There have been some very odd observations about this ad. People saying it is unreal. Er..yep, it’s an ad, people making it and viewing it know that. Yet you think it’s a valid crit.
Also are people expecting ads to use observations of human behaviour that are not common, or observations that it’s audience can’t relate to?
Rod’s point about making stories that viewers can connect with, seemed a pointless remark, and I liked Ben’s retort at the time.
But now it seems he maybe a voice of reason. Good work Rod, I will buy two.
Sorry, got no shelf to wobble. Just my big beer belly. Parents caring for their children is a fact of life, not a bloody “insight”. Women buying female scented shower gels for their husbands who end up walking around smelling like their wives? THAT is an insight. Now act on it and do a bloody great ad. But it must have a horse in it.
You coming GL or what?
You know how to reach Ben. And I’m not difficult to find.
It’ll be fun.
Insightful even.
as long as you don’t try and push a director on me 😉
and we can go to nando’s.
Anyone who likes this ad needs to take a long look at the dreary pile of marshmallow mush that is their lifeless brain.
Nandos? It’s on.
There’s one on the corner of Frith Street and Bateman Street.
So much energy wasted picking at something that will reside in the top 10% of UK agency output this year. Yet the 90% that is utter, utter shite gets off scot-free.
I like your style GL.
PM Ben or me and let’s get the thing fixed.
Scamp – are you with us?
Scamp is down under.
And Some Old Guy, it’s a much bigger waste picking at the 90%. That’s like trying to fuck up a tank with a toothpick.
It’s mostly the ones that had a shot at great that get talked about here. That means the brief, agency, client etc. were aligned to make something brilliant but something avoidable or difficult to understand got in the way. So in this case I’d have said that the people with all the tools to make a cracker should have looked further than adland’s most recent award-winning plot device. Sure, the ad is nice, and more like top 5% than top 10%, but why just settle in with the crowd? Why not stand out? Why not make people sit up and tell their friends all about it?
It just seems like a shame.
But then that’s only my opinion, which matters not at all. Nor do the others on here.
Don’t get me wrong Ben, I’m totally with you on all of that. I was specifically referring to the level of vitriol and spite that this ad (which is at least up there in the high percentages) has stirred up amongst the commenters.
Yep, it is a shame that it isn’t quite up there with the best – and they clearly have a shot at that with that product, and that idea. It feels like they were maybe held back by a client’s or planner’s desire to jump on the touchy-feely bandwagon “Hey, it seems to be working for John Lewis” etc. etc. We can idly lament that an opportunity to produce something great was missed.
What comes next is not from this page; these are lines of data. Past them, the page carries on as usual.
r²SCAN run on Na4Li2MnBrCl7 (Pmm2), close pair finished: total magnetic moment per cell = 10 μ_B, largest single-site spin moment (m_max) = 4.465 μ_B
r2SCAN+D3(BJ) run on CdZnTe₂ (R3m), neutral vacancy on the Cd sublattice (V(Cd)), supercell size: 28 atoms (remark: doubtful: the moment doesn't fit the electron count, so bands are partly filled on this k-mesh) finished: total magnetic moment per cell = 0.754 μ_B, largest single-site spin moment (m_max) = 0.088 μ_B
PBE+D3(BJ) run on zirconium oxide (ZrO₂) (P3̄m1), N atom occupying an O lattice site (N(O)), doped with 5.56% nitrogen finished: total magnetic moment per cell = 0.999 μ_B, largest single-site spin moment (m_max) = 0.486 μ_B
PBEsol run on sinoite (disilicon dinitride oxide), neutral vacancy on the Si sublattice (V(Si)), supercell size: 30 atoms finished: total magnetic moment per cell = 4 μ_B, largest single-site spin moment (m_max) = 0.357 μ_B
LDA run on Mg₇ZnO₈ (Cmmm), N atom occupying an O lattice site (N(O)) (site 2 of 4), substitution level 1/16 finished: total magnetic moment per cell = 0.932 μ_B, largest single-site spin moment (m_max) = 0.277 μ_B
LDA run on Ge₃BrI₅ (P3m1), neutral vacancy on the Br sublattice (V(Br)), supercell size: 36 atoms (remark: doubtful: the moment doesn't fit the electron count, so bands are partly filled on this k-mesh) finished: total magnetic moment per cell = 0.777 μ_B, largest single-site spin moment (m_max) = 0.173 μ_B
PBE+D3(BJ) run on P-gold monobromide, Pb atom occupying an Au lattice site (Pb(Au)), -1.6% (001) epitaxial strain, dopant fraction 1/16 (remark: doubtful: the moment doesn't fit the electron count, so bands are partly filled on this k-mesh) finished: total magnetic moment per cell = 0.556 μ_B, largest single-site spin moment (m_max) = 0.077 μ_B
PBE run on silicon dioxide (SiO₂) (P1), P atom occupying an O lattice site (P(O)) (site 1 of 8), substitution level 1/16 finished: total magnetic moment per cell = 1 μ_B, largest single-site spin moment (m_max) = 0.370 μ_B
PBE run on AlB₂P₃ (P3m1), Pb atom occupying an Al lattice site (Pb(Al)), substitution level 1/4 (remark: doubtful) finished: total magnetic moment per cell = 0.325 μ_B, largest single-site spin moment (m_max) = 0.037 μ_B
PBEsol run on Mg2GeSiN4 (Pc), neutral Mg vacancy (site 1 of 2), 32-atom cell finished: total magnetic moment per cell = 2 μ_B, largest single-site spin moment (m_max) = 0.285 μ_B
LAK run on MnSe (P-3m1), neutral Se vacancy, 36-atom cell finished: total magnetic moment per cell = 0.000 μ_B, largest single-site spin moment (m_max) = 4.332 μ_B
MS2 run on rutile-type manganese difluoride, neutral Li in an interstitial position (Liᵢ), supercell size: 24 atoms (remark: doubtful) finished: total magnetic moment per cell = 0.001 μ_B, largest single-site spin moment (m_max) = 4.588 μ_B
PBEsol run on Ga₂AlP₃ (P3m1), neutral native Ga interstitial (Gaᵢ), supercell size: 36 atoms (remark: doubtful) finished: total magnetic moment per cell = 0.065 μ_B, largest single-site spin moment (m_max) = 0.003 μ_B
optB88-vdW run on boron nitride (BN) (P6̄m2), neutral vacancy on the N sublattice (V(N)) (site 1 of 2), supercell size: 36 atoms finished: total magnetic moment per cell = 0.970 μ_B, largest single-site spin moment (m_max) = 0.171 μ_B
PBE run on GeSi₂O₆ (C2), neutral vacancy on the Ge sublattice (V(Ge)), supercell size: 36 atoms finished: total magnetic moment per cell = 3.999 μ_B, largest single-site spin moment (m_max) = 0.738 μ_B
PBEsol run on CaMgS₂ (R3̄m), In atom occupying a Mg lattice site (In(Mg)), substitution level 1/7 finished: total magnetic moment per cell = 1 μ_B, largest single-site spin moment (m_max) = 0.334 μ_B
PBEsol run on FePtNi₆ (Fm3̄m), Au atom occupying a Pt lattice site (Au(Pt)), substitution level 1/4 (remark: doubtful) finished: total magnetic moment per cell = 26.31 μ_B
r²SCAN run on V₂Si₃C₅ (P3m1), neutral C-on-Si antisite defect (C(Si)) (site 3 of 3), supercell size: 40 atoms (remark: doubtful) finished: total magnetic moment per cell = 1.941 μ_B
PBEsol run on tetragonal PbVO₃, N atom occupying an O lattice site (N(O)) (1-fold site), substitution level 1/18 finished: total magnetic moment per cell = 1 μ_B, largest single-site spin moment (m_max) = 0.838 μ_B
PBE run on In₂GaAlN₄ (I4̄), neutral native N interstitial (Nᵢ), supercell size: 32 atoms finished: total magnetic moment per cell = 1.074 μ_B, largest single-site spin moment (m_max) = 0.226 μ_B
r²SCAN run on potassium tetrachloroferrate(III) (KFeCl₄) (P2₁/c), S atom occupying a Cl lattice site (S(Cl)) (site 2 of 4), substitution level 1/16 finished: total magnetic moment per cell = 19 μ_B, largest single-site spin moment (m_max) = 3.905 μ_B
PBE run on Ge₃Si₃N₈ (P6̄), C atom occupying a N lattice site (C(N)) (next to 3 Si), substitution level 1/16 finished: total magnetic moment per cell = 1 μ_B, largest single-site spin moment (m_max) = 0.395 μ_B
HSE06 run on Sn₂SSe₃ (P3m1), Bi atom occupying a Sn lattice site (Bi(Sn)) (next to 6 Se), doped with 12.5% bismuth (remark: doubtful) finished: total magnetic moment per cell = 0.500 μ_B, largest single-site spin moment (m_max) = 0.052 μ_B
r²SCAN run on zinc blende cadmium(II) oxide, neutral vacancy on the Cd sublattice (V(Cd)), supercell size: 32 atoms finished: total magnetic moment per cell = 2 μ_B, largest single-site spin moment (m_max) = 0.292 μ_B
PBE+U run on HfTiO4 (P21212), neutral Ti vacancy, 24-atom cell finished: total magnetic moment per cell = 4 μ_B, largest single-site spin moment (m_max) = 0.666 μ_B
PBE run on VW₂NbS₈ (Pmm2), As atom occupying a S lattice site (As(S)) (next to 2 Nb and 1 W), doped with 6.25% arsenic (remark: doubtful) finished: total magnetic moment per cell = 0.000 μ_B, largest single-site spin moment (m_max) = 0.000 μ_B
PBEsol run on Pb4Se3S (Pm-3m), In substituting for Pb (next to 6 Se), 1 in 16 (remark: doubtful) finished: total magnetic moment per cell = 0.399 μ_B, largest single-site spin moment (m_max) = 0.064 μ_B
PBE+D3 run on beta-Si3N4 (P63/m), neutral N vacancy (site 2 of 2), 28-atom cell (remark: doubtful) finished: total magnetic moment per cell = 0.500 μ_B, largest single-site spin moment (m_max) = 0.178 μ_B
mBJ run on Ge₃SiO₈ (C2), Al atom occupying a Ge lattice site (Al(Ge)) (site 2 of 2), substitution level 1/6 finished: total magnetic moment per cell = 1 μ_B, largest single-site spin moment (m_max) = 0.263 μ_B
revPBE run on GaAl₃O₆ (R3), neutral vacancy on the Ga sublattice (V(Ga)), supercell size: 40 atoms finished: total magnetic moment per cell = 3 μ_B, largest single-site spin moment (m_max) = 0.302 μ_B
PBEsol run on Rb2GeSe3 (C2/m), I substituting for Se (site 1 of 3), 5.56% I (remark: doubtful) finished: total magnetic moment per cell = 1 μ_B
r2SCAN+D3(BJ)-ATM run on Li₄Cd₂SiGeO₈ (Pm), neutral vacancy on the Li sublattice (V(Li)) (site 1 of 2), supercell size: 32 atoms finished: total magnetic moment per cell = 1 μ_B, largest single-site spin moment (m_max) = 0.188 μ_B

Maybe the broader point is that five or ten years ago this opportunity would have produced a great ad?
But, the sheer level of outrage it’s causing some types on here seems slightly out of proportion, especially considering they probably spend their days trying to tuttle up their spec books, or spuffing out facebook ads.
spuffing.
Indeed.
Thought we could tempt him back with some spicy chicken.
You never know….
*tuttle*
I would gladly have my name on this.
What’s undeniable is that it’s got people talking. And not just on some industry blog.